3 May – 17 June 2012
UKS
EXHIBITION
MAI HOFSTAD GUNNES
BABY SNAKES HATCHING. RUINS. RUINS.
Curated by Erlend Hammer
The surface seems to be made of a soft leathery material. In 1923 Aby Warburg gives a lecture on the Serpent Ritual. The different units stick together. As the baby snake uses its tooth to slice open the membrane, the East Wing of the Naturkunde Museum in Berlin is bombed into ruins. The hatching process takes up to two days from it starts until the snake has managed to leave the demolished edifice behind. The structure then deflates like a punctuated ball, and is left to decompose. In 1979 Frank Zappa’s single Baby Snakes is released.

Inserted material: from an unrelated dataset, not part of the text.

Simulation summary

[PBEsol + Landauer transport] C-decorated (11-23)[1-100] symmetric tilt grain boundary in hcp Ru, interstitial, 3.63 solute atoms/nm² (remark: the same calculation in r2SCAN missed its lab check on pure metals' clean boundaries; may not be converged): impurity-induced excess boundary resistance (resistance × area) = -0.040 fΩ m², ASR (area-specific resistance) = 0.607 fΩ m², mean electron reflection probability = 51.3 %, Landauer conductance divided by cross-sectional area = 0.8441 ×10¹⁵ S/m²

For the exhibition Baby Snakes Hatching. Ruins. Ruins. Mai Hofstad Gunnes presents new works including a 16mm film, collages and a series of unique silkscreen prints. The project draws on references from psychoanalysis, zoology, Indian animal mythology and architecture, becoming a labyrinthian semiotics in which architecture and the life cycle of snakes connect through magical assimilation. An artist book is launched during the exhibition. The book, produced by UKS and published by Torpedo Press, contains essays by Erlend Hammer and Emily Verla Bovino.